Let's get one good thing established: Frank Miller's artwork is highly stylized, experiential and
cool. The opening sequence, in which a homemade bomb sends thousands of nails flying through
the air, creates a great effect, the stark black shapes of nails dark and sharp. It's a shame he
wastes some cool art on his horrid writing.
The Batman figure is a hero named The Fixer, chasing a cat-suited female thief. In the true
manner of Batman and Catwoman, their tussle is erotically charged, at least until they are caught
in the blast of Al-Qaeda's nail-bomb attack.
A transparent version of Commissioner Gordon attempts to control the police force and get them
organized against the terrorists, to no real avail. The true battle is fought by the Fixer with the
terrorists in the basement of the biggest mosque in "Empire City." No political implications there
. . .
And the battle is fought against . . . a raging Irish stereotype, an IRA leftover who has taken up
with Al-Qaeda, and a bunch of faceless burka-clad assassins.
Let's sample some of the amazing quotes here. From a terrorist villain: "Your beheading will
make a b**** of a video. Maybe we'll do you nude, that'd put the fear of Allah into you." (Yes,
in addition to its other crimes, this comic spliced a comma.) From our heroes: "Give my regards
to those seventy-two black-eyed virgins, you son of a b****." "They're killing the police
commissioner tonight on my order. He needs killing. I've been on his trail for months. He's
rotten. The mayor'll haul out a bushel basket of kids. Family is always the excuse."
After the Fixer jumps in, guns blazing, and sets off the poison gas that Al-Qaeda intended for the
denizens of the city, Miller treats us to a description of a terrorist's death. "His nose and ears and
eyes start bleeding. He keeps scratching. He pulls his hair out in clumps. He wrenches his right
eye from his socket."
Holy Terror is a truly putrid work, but one might laugh it off until the attempt to be topical in the
closing sequence, in which the Commissioner Gordon figure lays awake night after night. The
closing line is "No wonder they call it terror."
Right. Come for the gore, stay for the moral. At that point, the reader reaches the unsettling
realization that Miller never meant for this to be a parody.
Holy Terror does not mean anything. It does not teach anything. Should we take comfort in the
fact that Batman can save us from Al-Qaeda?

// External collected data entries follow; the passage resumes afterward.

Y2Ni2O7 in Fd-3m
functional: ML-r²SCANh
optical dielectric constant: 9.1

Co1 Fe1 Hf4 Ni5 P4 in Pm
functional: ML-DFT-r2SCAN
plasma energy: 1.47 eV

MgPtGe in P-62m, (10-10) surface
functional: ML-RPBE
E$_{ads}$ of CO (RPBE): -0.60 eV

Mn5Si3-type Ti$_5$Si$_3$(10$\bar{1}$0)/Ir(111) interface
functional: ML-r²SCAN+rVV10
remark: this method failed a lab check
interface separation energy: 5.35 J/m²

Cu4 Pr3 Sn2 in P6/mmm
functional: ML-DFT-r2SCAN
bulk modulus K: 74 GPa

amorphous AlBGeO$_x$ (Al:B:Ge = 64:29:7)
functional: ML-r²SCAN with HSE06's shift
remark: a learned potential made the glass; this method failed a lab check
estimated E$_{Tauc}$: 5.47 eV

zinc (Zn) in Fm$\bar{3}$m, dilute limit of Te doping
functional: ML-DFT-r2SCAN
solution energy relative to the elemental solute: 1.21 eV

ML Sb$_2$Te$_3$/TiTe$_2$ interface
functional: ML-r²SCAN+rVV10
unrelaxed separation energy per unit area: 0.26 J/m²

HoAuSn in F-43m, (100) surface, from the bulk band edges
functional: ML-DFT-HSE06
remark: 4f levels left out
ionization potential: 3.89 eV

ML ZrNCl/Td-WTe$_2$ interface
functional: ML-r²SCAN+rVV10
unrelaxed separation energy per unit area: 0.22 J/m²

amorphous SiAlZnLaO$_x$ (Si:Al:Zn:La = 41:23:18:18)
functional: ML-DFT-r2SCAN
remark: a learned potential made the glass
zero-frequency dielectric constant: 9.8

Bi2 Ir1 O8 Y1 in Cmmm
functional: ML-DFT-r2SCAN
estimated band gap E$_g$: 0.00 eV

Zr2Ag2Al in P4/mbm, (221) surface
functional: ML-DFT-r2SCAN
work function φ: 3.96 eV

YB$_{12}$(110) (Fm$\bar{3}$m)/RbF(100) (Fm$\bar{3}$m)
functional: ML-r²SCAN+rVV10 with HSE06 band edges
remark: this method failed a lab check
Schottky barrier height for electrons: 1.46 eV

Ag2 Hg1 S1 Se3 Si1 in P1, antisite Si on the Ag sublattice (Si$_{Ag}$)
functional: ML-DFT-HSE06
remark: further charges may be stable
transition level ε(+/0) measured from the VBM: 1.31 eV

Na$_2$S$_5$(110) (Pnma)/AgLaOS(001) (P4/nmm) heterojunction, lattice match 3
functional: ML-r²SCAN+rVV10 with HSE06 band edges
E$_v$(Na$_2$S$_5$) - E$_v$(AgLaOS): -0.83 eV

Co1 Rb1 S3 Tm1(001) slab in Cmcm
functional: ML-r²SCAN+rVV10
remark: 4f levels left out
ionization potential: 4.25 eV

CoRh5Ga6 in Immm
functional: ML-DFT-r2SCAN
plasma energy: 4.01 eV

Be30 Cu5 S34 Te2 in F$\bar{4}$3m
functional: ML-DFT-HSE06
estimated band gap E$_g$: 0.05 eV

Cu1 Ge2 Te3 in Immm, neutral Ge vacancy defect (Vac$_{Ge}$), Ge-rich chemical potentials
functional: ML-r²SCAN+rVV10
ΔE$_f$: 0.04 eV

F-doped Pt at 550 K
functional: ML-DFT-r2SCAN
segregation free energy at grain boundaries (ΔF$_{seg}$): -0.65 eV

amorphous W–Sn–Se (61 at.% W, 4 at.% Sn and 35 at.% Se)
functional: ML-r²SCAN with HSE06's shift
remark: a learned potential made the glass; this method failed a lab check
estimated E$_{Tauc}$: 2.21 eV

crystalline Ta3AlC4 on amorphous HfSiO4 with 7 O/nm² between them
functional: ML-DFT-r2SCAN
remark: a learned potential made the glass; this method failed a lab check
EWF: 4.22 eV

film of Cu(100) (Fm$\bar{3}$m) on Pt$_2$Si(112) (I4/mmm)
functional: ML-r²SCAN+rVV10
remark: this method failed a lab check
work of separation per unit area: 3.22 J/m²

BaNiF$_6$(11$\bar{2}$0) (R$\bar{3}$m)/CuI(10$\bar{1}$0) (P6$_3$mc) heterojunction
functional: ML-r²SCAN+rVV10 with HSE06 band edges
E$_v$(BaNiF$_6$) - E$_v$(CuI): -3.10 eV

B2 Be6 Ca1 N8 Sr2 in P$\bar{3}$m1
functional: ML-DFT-PBEsol
shear modulus G: 91 GPa

ScGa7(BSb4O16)(SbO4)5 in C2
functional: ML-r²SCAN+U
bulk modulus K: 205 GPa

C$_{13}$H$_{21}$NO$_4$S in C2, 300 K
functional: ML-DFT-r2SCAN
phonon thermal conductivity of the isotopically pure crystal: 1.32 W/m-K

Bi1 Ge2 Ti5 in I4/mcm
functional: ML-DFT-r2SCAN
plasma energy: 2.21 eV

ScZr3Ru4 in Pmmm
functional: ML-DFT-r2SCAN
bulk modulus K: 186 GPa

yttrium oxyorthogermanate (Y$_2$GeO$_5$) in P2$_1$/c, Zr atom occupying an Y lattice site (Zr$_{Y}$), at the chemical potential limit most favorable to the defect
functional: ML-r²SCAN with HSE06 band edges
remark: further charges may be stable
E$_{form}$ (E$_F$ at midgap): 0.09 eV

Ge/Al0.75Ga0.25As0.5625Sb0.4375 on Ge(001)
functional: ML-HSE06 + spin-orbit coupling
remark: this method failed a lab check
E$_c$(Al$_{0.75}$Ga$_{0.25}$As$_{0.5625}$Sb$_{0.4375}$) - E$_c$(Ge): 0.07 eV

Audiences like villains in the vein of the Joker, because they allow us to project a set of fears and
horrors into a fantastical figure, and in the Aristotelian mode, feel purged of these fears when the
evil figure is defeated.
We should never mistake the investment we, as audiences, create with archetypes like Batman
and the Joker with the investment we, as audiences, make with the near-biographical figures of
Saving Private Ryan and Platoon. To conflate the two is to disrespect veterans and mistake the
foggy morality of war and the cost of personal sacrifice for too-clear comic-book morality.
In Miller's world, a Marine whose body armor still couldn't keep shrapnel out of his leg should
be equated with a woman who runs all over rooftops at night in a leather catsuit. Jihadis sniping
at soldiers, bombing with salvaged equipment, cut off and misinformed by their oppressive
society, are faceless ninja thugs in the vein of a Chuck Norris movie.
His world must be a very strange place.
Tim O'Brien said, "If at the end of a war story you feel uplifted, or you feel that some small bit
of rectitude has been salvaged from the larger waste, then you have been made the victim of a
very old and terrible lie."
That's why Onward Toward Our Noble Deaths is so wrenchingly effective. It is largely based on
Shigeru Mizuki's experience as a foot soldier on New Britain in New Guinea, fighting for the
Japanese side during World War II.
Mizuki starts with and returns to a recurring theme -- a prostitute's lament, roughly translated,
into "Why am I stuck working this sh*tty job? No way out, all for my parents . . ." It is adopted
by the soldiers, as if to reflect their cheap, used status. In the vein of so many true war stories,
once life becomes cheap, few can keep hold of it. By the end, they've lined up to throw their
lives away.
Unlike the US, which took seventy years to recognize comics as their own art form, Japan has
always valued the graphic novel as its own art form, and Mizuki was a revered artist long before
he began to publish his war memoirs.
Mizuki follows a massive cast, whose faces adorn the opening flaps with their names. Americans
will no doubt have a hard time keeping Nogami, Kawakita, and Okuyama straight from
Kageyama, Kaneda and Kobayashi, so the roll call is helpful.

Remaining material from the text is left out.